* **What you are asked to do**: Copy out each line below that has the word "structures" in it.

..........

Relaxed structures: AuInSn

Biaxial strain was applied to AuInSn in the (001) plane. Positive strain is tensile. Indices refer to the conventional cell of the ordered crystal (Cm). On the cubic axes of the simpler crystal in which In and Sn aren't told apart, (001) is of the type {311}. The atoms and the rest of the lattice relaxed, so that the only stress is the imposed one.

AuInSn (Cm), relaxed in LDA (GPAW):
{"group": "Cm", "cell": {"a": 15.358, "b": 4.613, "c": 6.508, "beta": 114.91}, "sites": [["Au", "2a", 0.1669, 0.5, 0.6683], ["Au", "2a", 0.3334, 0, 0.3315], ["Au", "2a", 0.4997, 0.5, 0.0002], ["In", "2a", 0.1661, 0, 0.9184], ["In", "2a", 0.1695, 0, 0.4183], ["In", "2a", 0.3312, 0.5, 0.5817], ["Sn", "2a", 0.0032, 0.5, 0.2539], ["Sn", "2a", 0.3311, 0.5, 0.0796], ["Sn", "2a", 0.4989, 0, 0.7481]]}

AuInSn (Cm), relaxed in r2SCAN (VASP):
{"group": "Cm", "cell": {"a": 15.632, "b": 4.685, "c": 6.621, "beta": 114.74}, "sites": [["Au", "2a", 0.1669, 0.5, 0.6683], ["Au", "2a", 0.3334, 0, 0.3316], ["Au", "2a", 0.4998, 0.5, 0.0002], ["In", "2a", 0.1664, 0, 0.9194], ["In", "2a", 0.1692, 0, 0.4177], ["In", "2a", 0.3314, 0.5, 0.5821], ["Sn", "2a", 0.0033, 0.5, 0.2546], ["Sn", "2a", 0.3309, 0.5, 0.0785], ["Sn", "2a", 0.4987, 0, 0.7476]]}

AuInSn (Cm), relaxed in PBEsol (CP2K):
{"group": "Cm", "cell": {"a": 15.615, "b": 4.701, "c": 6.643, "beta": 114.99}, "sites": [["Au", "2a", 0.0011, 0, 0.9998], ["Au", "2a", 0.168, 0.5, 0.6676], ["Au", "2a", 0.331, 0, 0.3326], ["In", "2a", 0.1663, 0, 0.9167], ["In", "2a", 0.169, 0, 0.419], ["In", "2a", 0.3315, 0.5, 0.5824], ["Sn", "2a", 0.0029, 0.5, 0.2533], ["Sn", "2a", 0.3313, 0.5, 0.0811], ["Sn", "2a", 0.4989, 0, 0.7474]]}

AuInSn (Cm), +1% biaxial strain in the (001) plane, relaxed in LDA (GPAW):
{"group": "Cm", "cell": {"a": 15.317, "b": 4.659, "c": 6.464, "beta": 114.01}, "sites": [["Au", "2a", 0, 0, 0.0005], ["Au", "2a", 0.167, 0.5, 0.6655], ["Au", "2a", 0.333, 0, 0.334], ["In", "2a", 0.1696, 0, 0.9196], ["In", "2a", 0.3296, 0.5, 0.0794], ["In", "2a", 0.3351, 0.5, 0.5857], ["Sn", "2a", 0.0001, 0.5, 0.7502], ["Sn", "2a", 0.1676, 0, 0.4175], ["Sn", "2a", 0.498, 0, 0.2476]]}

AuInSn (Cm), +1% biaxial strain in the (001) plane, relaxed in PBEsol (CP2K):
{"group": "Cm", "cell": {"a": 15.59, "b": 4.748, "c": 6.6, "beta": 114.16}, "sites": [["Au", "2a", 0.0013, 0, 0.0027], ["Au", "2a", 0.1681, 0.5, 0.669], ["Au", "2a", 0.3306, 0, 0.3284], ["In", "2a", 0.1653, 0, 0.4162], ["In", "2a", 0.1698, 0, 0.9191], ["In", "2a", 0.3308, 0.5, 0.0799], ["Sn", "2a", 0.0019, 0.5, 0.7526], ["Sn", "2a", 0.3324, 0.5, 0.5811], ["Sn", "2a", 0.4999, 0, 0.2509]]}

AuInSn (Cm), +2% biaxial strain in the (001) plane, relaxed in LDA (GPAW):
{"group": "Cm", "cell": {"a": 15.275, "b": 4.705, "c": 6.42, "beta": 112.93}, "sites": [["Au", "2a", 0.0001, 0, 0.9997], ["Au", "2a", 0.1671, 0.5, 0.6664], ["Au", "2a", 0.3328, 0, 0.3339], ["In", "2a", 0.1641, 0, 0.4147], ["In", "2a", 0.1712, 0, 0.9207], ["In", "2a", 0.3296, 0.5, 0.0799], ["Sn", "2a", 0.0008, 0.5, 0.2501], ["Sn", "2a", 0.0011, 0.5, 0.7522], ["Sn", "2a", 0.3333, 0.5, 0.5823]]}

AuInSn (Cm), +2% biaxial strain in the (001) plane, relaxed in PBEsol (CP2K):
{"group": "Cm", "cell": {"a": 15.547, "b": 4.795, "c": 6.561, "beta": 113.1}, "sites": [["Au", "2a", 0.0014, 0, 0.0032], ["Au", "2a", 0.1682, 0.5, 0.6695], ["Au", "2a", 0.3303, 0, 0.3274], ["In", "2a", 0.1646, 0, 0.4167], ["In", "2a", 0.1704, 0, 0.9192], ["In", "2a", 0.3301, 0.5, 0.0793], ["Sn", "2a", 0.0008, 0.5, 0.2513], ["Sn", "2a", 0.001, 0.5, 0.7527], ["Sn", "2a", 0.3332, 0.5, 0.5807]]}

AuInSn (Cm), +3% biaxial strain in the (001) plane, relaxed in LDA (GPAW):
{"group": "Cm", "cell": {"a": 15.247, "b": 4.751, "c": 6.379, "beta": 111.88}, "sites": [["Au", "2a", 0.0002, 0, 0.0001], ["Au", "2a", 0.1671, 0.5, 0.6668], ["Au", "2a", 0.3327, 0, 0.3332], ["In", "2a", 0.1634, 0, 0.4148], ["In", "2a", 0.1719, 0, 0.921], ["In", "2a", 0.3288, 0.5, 0.0794], ["Sn", "2a", 0.0001, 0.5, 0.7517], ["Sn", "2a", 0.0017, 0.5, 0.2506], ["Sn", "2a", 0.3341, 0.5, 0.5825]]}

AuInSn (Cm), +3% biaxial strain in the (001) plane, relaxed in r2SCAN (VASP):
{"group": "Cm", "cell": {"a": 15.553, "b": 4.826, "c": 6.496, "beta": 112.0}, "sites": [["Au", "2a", 0.1674, 0.5, 0.6671], ["Au", "2a", 0.3328, 0, 0.333], ["Au", "2a", 0.4998, 0.5, 0.9999], ["In", "2a", 0.1707, 0, 0.9203], ["In", "2a", 0.3286, 0.5, 0.0791], ["In", "2a", 0.3363, 0.5, 0.5854], ["Sn", "2a", 0.1663, 0, 0.417], ["Sn", "2a", 0.4987, 0, 0.7496], ["Sn", "2a", 0.4995, 0, 0.2486]]}

AuInSn (Cm), +3% biaxial strain in the (001) plane, relaxed in PBEsol (CP2K):
{"group": "Cm", "cell": {"a": 15.509, "b": 4.842, "c": 6.526, "beta": 112.07}, "sites": [["Au", "2a", 0.1699, 0.5, 0.6737], ["Au", "2a", 0.3318, 0, 0.33], ["Au", "2a", 0.4985, 0.5, 0.9963], ["In", "2a", 0.1706, 0, 0.9214], ["In", "2a", 0.329, 0.5, 0.0807], ["In", "2a", 0.336, 0.5, 0.583], ["Sn", "2a", 0.166, 0, 0.4195], ["Sn", "2a", 0.4983, 0, 0.748], ["Sn", "2a", 0.5, 0, 0.2475]]}

AuInSn (Cm), +3% biaxial strain in the (001) plane, other dimensions held, relaxed in LDA (GPAW):
{"group": "Cm", "cell": {"a": 15.582, "b": 4.751, "c": 6.544, "beta": 113.69}, "sites": [["Au", "2a", 0, 0, 0.9993], ["Au", "2a", 0.1671, 0.5, 0.6663], ["Au", "2a", 0.3328, 0, 0.3346], ["In", "2a", 0.1648, 0, 0.4141], ["In", "2a", 0.1705, 0, 0.921], ["In", "2a", 0.3305, 0.5, 0.0804], ["Sn", "2a", 0.002, 0.5, 0.7527], ["Sn", "2a", 0.3323, 0.5, 0.5823], ["Sn", "2a", 0.4998, 0, 0.2494]]}

AuInSn (Cm), +3% biaxial strain in the (001) plane, other dimensions held, relaxed in PBEsol (CP2K):
{"group": "Cm", "cell": {"a": 15.85, "b": 4.842, "c": 6.677, "beta": 113.79}, "sites": [["Au", "2a", 0.1698, 0.5, 0.6724], ["Au", "2a", 0.3318, 0, 0.3306], ["Au", "2a", 0.4985, 0.5, 0.9968], ["In", "2a", 0.1692, 0, 0.9205], ["In", "2a", 0.3301, 0.5, 0.0807], ["In", "2a", 0.3348, 0.5, 0.5838], ["Sn", "2a", 0.0001, 0.5, 0.7492], ["Sn", "2a", 0.1677, 0, 0.4192], ["Sn", "2a", 0.4981, 0, 0.2468]]}
Relaxed structures from a DFT study of CHCCHC adsorbed on Cu(111)

They can include metastable forms and reference structures, such as a clean host or a free molecule. Learned potentials proposed many of the starting structures, and made any amorphous part.

A slab (C4Cu64H2), relaxed in rev-vdW-DF2 with the first 32 atoms held:
70
Lattice="10.2041 0 0 -5.102 8.837 0 0 0 22.5" pbc="T T F"
Cu 1.276 0.736 6
Cu 3.826 0.736 6
Cu 6.378 0.736 6
Cu 8.929 0.736 6
Cu 0 2.946 6
Cu 2.551 2.946 6
Cu 5.102 2.946 6
Cu 7.653 2.946 6
Cu -1.276 5.155 6
Cu 1.275 5.155 6
Cu 3.826 5.155 6
Cu 6.378 5.155 6
Cu -2.551 7.364 6
Cu 0 7.364 6
Cu 2.551 7.364 6
Cu 5.102 7.364 6
Cu 0 0 8.083
Cu 2.551 0 8.083
Cu 5.102 0 8.083
Cu 7.653 0 8.083
Cu -1.276 2.209 8.083
Cu 1.275 2.209 8.083
Cu 3.826 2.209 8.083
Cu 6.378 2.209 8.083
Cu -2.551 4.418 8.083
Cu 0 4.418 8.083
Cu 2.551 4.418 8.083
Cu 5.102 4.418 8.083
Cu -3.827 6.628 8.083
Cu -1.276 6.628 8.083
Cu 1.276 6.628 8.083
Cu 3.826 6.628 8.083
Cu 2.521 1.488 10.141
Cu 1.255 3.702 10.127
Cu -0.012 5.904 10.128
Cu -1.3 8.097 10.125
Cu -0.057 1.487 10.175
Cu 5.087 1.465 10.155
Cu 7.609 1.496 10.158
Cu -1.307 3.7 10.15
Cu 3.811 3.704 10.162
Cu 6.355 3.706 10.158
Cu -2.591 5.912 10.159
Cu 2.559 5.893 10.182
Cu 5.067 5.911 10.156
Cu -3.859 8.115 10.156
Cu 1.25 8.121 10.163
Cu 3.787 8.133 10.17
Cu 5.028 2.86 12.149
Cu 3.745 0.705 12.168
Cu 1.22 0.775 12.221
Cu -0.003 3 12.197
Cu 2.483 2.958 12.183
Cu 7.697 3.057 12.226
Cu -1.286 5.223 12.191
Cu 1.244 5.18 12.217
Cu -2.597 7.404 12.201
Cu -0.054 7.363 12.197
Cu 2.509 7.354 12.208
Cu 5.053 7.456 12.2
Cu 6.323 0.647 12.336
Cu 8.838 0.79 12.315
Cu 6.366 5.242 12.265
Cu 3.785 5.2 12.408
C 5.145 4.412 13.514
C 7.537 1.621 13.788
C 6.444 2.39 13.762
C 5.396 3.225 14.236
H 8.155 1.47 14.682
H 4.725 2.861 15.027

A slab (C4Cu64H2), relaxed in rev-vdW-DF2 with the first 32 atoms held:
70
Lattice="10.2041 0 0 -5.102 8.837 0 0 0 22.5" pbc="T T F"
Cu 1.276 0.736 6
Cu 3.826 0.736 6
Cu 6.378 0.736 6
Cu 8.929 0.736 6
Cu 0 2.946 6
Cu 2.551 2.946 6
Cu 5.102 2.946 6
Cu 7.653 2.946 6
Cu -1.276 5.155 6
Cu 1.275 5.155 6
Cu 3.826 5.155 6
Cu 6.378 5.155 6
Cu -2.551 7.364 6
Cu 0 7.364 6
Cu 2.551 7.364 6
Cu 5.102 7.364 6
Cu 0 0 8.083
Cu 2.551 0 8.083
Cu 5.102 0 8.083
Cu 7.653 0 8.083
Cu -1.276 2.209 8.083
Cu 1.275 2.209 8.083
Cu 3.826 2.209 8.083
Cu 6.378 2.209 8.083
Cu -2.551 4.418 8.083
Cu 0 4.418 8.083
Cu 2.551 4.418 8.083
Cu 5.102 4.418 8.083
Cu -3.827 6.628 8.083
Cu -1.276 6.628 8.083
Cu 1.276 6.628 8.083
Cu 3.826 6.628 8.083
Cu -0.03 1.487 10.147
Cu 2.526 1.49 10.132
Cu 5.076 1.493 10.136
Cu 7.642 1.504 10.146
Cu 3.776 3.703 10.124
Cu 2.511 5.912 10.147
Cu 5.066 5.893 10.134
Cu -3.845 8.112 10.146
Cu -1.304 3.7 10.17
Cu 1.208 3.688 10.171
Cu 6.377 3.687 10.188
Cu -2.576 5.908 10.152
Cu -0.02 5.929 10.18
Cu -1.271 8.1 10.196
Cu 1.247 8.126 10.158
Cu 3.793 8.115 10.157
Cu 1.267 0.736 12.189
Cu 8.958 0.67 12.215
Cu 3.758 0.778 12.193
Cu 6.312 0.877 12.165
Cu 2.485 2.958 12.206
Cu 5.008 3.027 12.173
Cu 1.22 5.118 12.201
Cu -1.319 5.219 12.199
Cu 3.773 5.171 12.2
Cu 6.324 5.208 12.214
Cu 5.094 7.346 12.19
Cu -2.575 7.387 12.234
Cu -0.102 2.946 12.318
Cu 7.585 3.074 12.344
Cu 2.52 7.33 12.253
Cu -0.035 7.383 12.419
C 1.328 8.167 13.538
C 7.72 1.348 13.738
C 8.829 2.104 13.79
C 6.707 0.492 14.274
H -0.779 2.249 14.7
H 6.083 0.828 15.116

A slab (C4Cu64H2), relaxed in rev-vdW-DF2 with the first 32 atoms held:
70
Lattice="10.2041 0 0 -5.102 8.837 0 0 0 22.5" pbc="T T F"
Cu 1.276 0.736 6
Cu 3.826 0.736 6
Cu 6.378 0.736 6
Cu 8.929 0.736 6
Cu 0 2.946 6
Cu 2.551 2.946 6
Cu 5.102 2.946 6
Cu 7.653 2.946 6
Cu -1.276 5.155 6
Cu 1.275 5.155 6
Cu 3.826 5.155 6
Cu 6.378 5.155 6
Cu -2.551 7.364 6
Cu 0 7.364 6
Cu 2.551 7.364 6
Cu 5.102 7.364 6
Cu 0 0 8.083
Cu 2.551 0 8.083
Cu 5.102 0 8.083
Cu 7.653 0 8.083
Cu -1.276 2.209 8.083
Cu 1.275 2.209 8.083
Cu 3.826 2.209 8.083
Cu 6.378 2.209 8.083
Cu -2.551 4.418 8.083
Cu 0 4.418 8.083
Cu 2.551 4.418 8.083
Cu 5.102 4.418 8.083
Cu -3.827 6.628 8.083
Cu -1.276 6.628 8.083
Cu 1.276 6.628 8.083
Cu 3.826 6.628 8.083
Cu -0.026 1.486 10.13
Cu 2.521 1.483 10.13
Cu 5.067 1.49 10.147
Cu 7.621 1.484 10.149
Cu -1.305 3.698 10.146
Cu 6.346 3.7 10.147
Cu -2.575 5.914 10.133
Cu -3.855 8.117 10.137
Cu 1.236 8.114 10.139
Cu 1.242 3.707 10.155
Cu 3.795 3.722 10.183
Cu -0.021 5.915 10.151
Cu 2.531 5.9 10.196
Cu 5.051 5.903 10.175
Cu -1.28 8.106 10.177
Cu 3.785 8.122 10.15
Cu 1.233 0.754 12.211
Cu 3.779 0.766 12.207
Cu 6.333 0.806 12.198
Cu 8.894 0.78 12.195
Cu -0.057 2.938 12.193
Cu 2.505 2.917 12.176
Cu 5.075 2.958 12.213
Cu 7.618 2.974 12.215
Cu 1.195 5.095 12.218
Cu -1.344 5.17 12.193
Cu 6.368 5.183 12.191
Cu -2.607 7.396 12.212
Cu 5.075 7.411 12.192
Cu 2.534 7.453 12.219
Cu -0.097 7.413 12.341
Cu 3.855 5.154 12.384
C 1.258 6.678 13.454
C 1.568 5.735 14.432
C 4.077 4.907 14.511
C 2.898 5.301 14.592
H 5.04 4.714 14.951
H 0.809 5.329 15.113

A slab (C4Cu64H2), relaxed in rev-vdW-DF2 with the first 32 atoms held:
70
Lattice="10.2041 0 0 -5.102 8.837 0 0 0 22.5" pbc="T T F"
Cu 1.276 0.736 6
Cu 3.826 0.736 6
Cu 6.378 0.736 6
Cu 8.929 0.736 6
Cu 0 2.946 6
Cu 2.551 2.946 6
Cu 5.102 2.946 6
Cu 7.653 2.946 6
Cu -1.276 5.155 6
Cu 1.275 5.155 6
Cu 3.826 5.155 6
Cu 6.378 5.155 6
Cu -2.551 7.364 6
Cu 0 7.364 6
Cu 2.551 7.364 6
Cu 5.102 7.364 6
Cu 0 0 8.083
Cu 2.551 0 8.083
Cu 5.102 0 8.083
Cu 7.653 0 8.083
Cu -1.276 2.209 8.083
Cu 1.275 2.209 8.083
Cu 3.826 2.209 8.083
Cu 6.378 2.209 8.083
Cu -2.551 4.418 8.083
Cu 0 4.418 8.083
Cu 2.551 4.418 8.083
Cu 5.102 4.418 8.083
Cu -3.827 6.628 8.083
Cu -1.276 6.628 8.083
Cu 1.276 6.628 8.083
Cu 3.826 6.628 8.083
Cu 2.525 1.493 10.133
Cu 5.079 1.486 10.142
Cu -1.307 3.696 10.142
Cu 1.247 3.699 10.145
Cu 3.796 3.695 10.133
Cu -0.027 5.913 10.142
Cu 5.08 5.904 10.145
Cu -3.849 8.113 10.146
Cu 3.803 8.114 10.14
Cu -0.05 1.483 10.161
Cu 7.634 1.476 10.161
Cu 6.347 3.715 10.169
Cu -2.588 5.913 10.171
Cu 2.518 5.931 10.162
Cu -1.32 8.111 10.171
Cu 1.264 8.115 10.162
Cu 1.258 0.807 12.167
Cu 3.781 0.764 12.205
Cu 6.303 0.78 12.211
Cu -0.038 2.974 12.208
Cu 2.507 2.971 12.212
Cu 5.056 2.971 12.205
Cu 7.617 2.971 12.199
Cu 3.757 5.134 12.168
Cu -1.276 5.157 12.176
Cu 1.234 5.175 12.208
Cu -0.038 7.384 12.2
Cu 5.078 7.375 12.175
Cu 8.878 0.791 12.317
Cu 6.341 5.169 12.304
Cu -2.581 7.389 12.308
Cu 2.482 7.382 12.32
C 3.779 8.134 13.569
C -3.676 6.547 13.92
C 5.485 7.153 14.436
H -2.901 6.076 14.542
C 4.334 7.825 14.797
H 3.979 8.05 15.807

A slab (C4Cu64H2), relaxed in rev-vdW-DF2 with the first 32 atoms held:
70
Lattice="10.2041 0 0 -5.102 8.837 0 0 0 22.5" pbc="T T F"
Cu 1.276 0.736 6
Cu 3.826 0.736 6
Cu 6.378 0.736 6
Cu 8.929 0.736 6
Cu 0 2.946 6
Cu 2.551 2.946 6
Cu 5.102 2.946 6
Cu 7.653 2.946 6
Cu -1.276 5.155 6
Cu 1.275 5.155 6
Cu 3.826 5.155 6
Cu 6.378 5.155 6
Cu -2.551 7.364 6
Cu 0 7.364 6
Cu 2.551 7.364 6
Cu 5.102 7.364 6
Cu 0 0 8.083
Cu 2.551 0 8.083
Cu 5.102 0 8.083
Cu 7.653 0 8.083
Cu -1.276 2.209 8.083
Cu 1.275 2.209 8.083
Cu 3.826 2.209 8.083
Cu 6.378 2.209 8.083
Cu -2.551 4.418 8.083
Cu 0 4.418 8.083
Cu 2.551 4.418 8.083
Cu 5.102 4.418 8.083
Cu -3.827 6.628 8.083
Cu -1.276 6.628 8.083
Cu 1.276 6.628 8.083
Cu 3.826 6.628 8.083
Cu -0.027 1.484 10.131
Cu 5.076 1.493 10.136
Cu -1.3 3.695 10.138
Cu 6.342 3.696 10.145
Cu -2.586 5.905 10.133
Cu -0.029 5.905 10.147
Cu 2.522 5.912 10.143
Cu 5.069 5.909 10.136
Cu -3.857 8.122 10.148
Cu -1.304 8.116 10.144
Cu 1.247 8.119 10.148
Cu 2.51 1.507 10.197
Cu 7.648 1.483 10.175
Cu 1.261 3.695 10.184
Cu 3.773 3.687 10.173
Cu 3.794 8.135 10.173
Cu 1.253 0.681 12.219
Cu 3.824 0.731 12.18
Cu 6.338 0.753 12.209
Cu -0.058 3.026 12.207
Cu 5.071 2.962 12.199
Cu 7.579 2.988 12.21
Cu -1.322 5.188 12.194
Cu 1.232 5.22 12.198
Cu 3.79 5.199 12.18
Cu 6.337 5.179 12.2
Cu 5.051 7.347 12.198
Cu -2.573 7.361 12.193
Cu -0.037 7.386 12.222
Cu 2.5 7.388 12.209
Cu 8.852 0.717 12.368
Cu 2.551 3.013 12.395
C -0.035 1.568 13.469
C 0.843 1.425 14.535
C 2.884 3.101 14.5
C 1.918 2.323 14.645
H 3.565 3.822 14.921
H 0.739 0.631 15.286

..........

* **The completed task**:
Relaxed structures: AuInSn
Relaxed structures from a DFT study of CHCCHC adsorbed on Cu(111)
They can include metastable forms and reference structures, such as a clean host or a free molecule. Learned potentials proposed many of the starting structures, and made any amorphous part.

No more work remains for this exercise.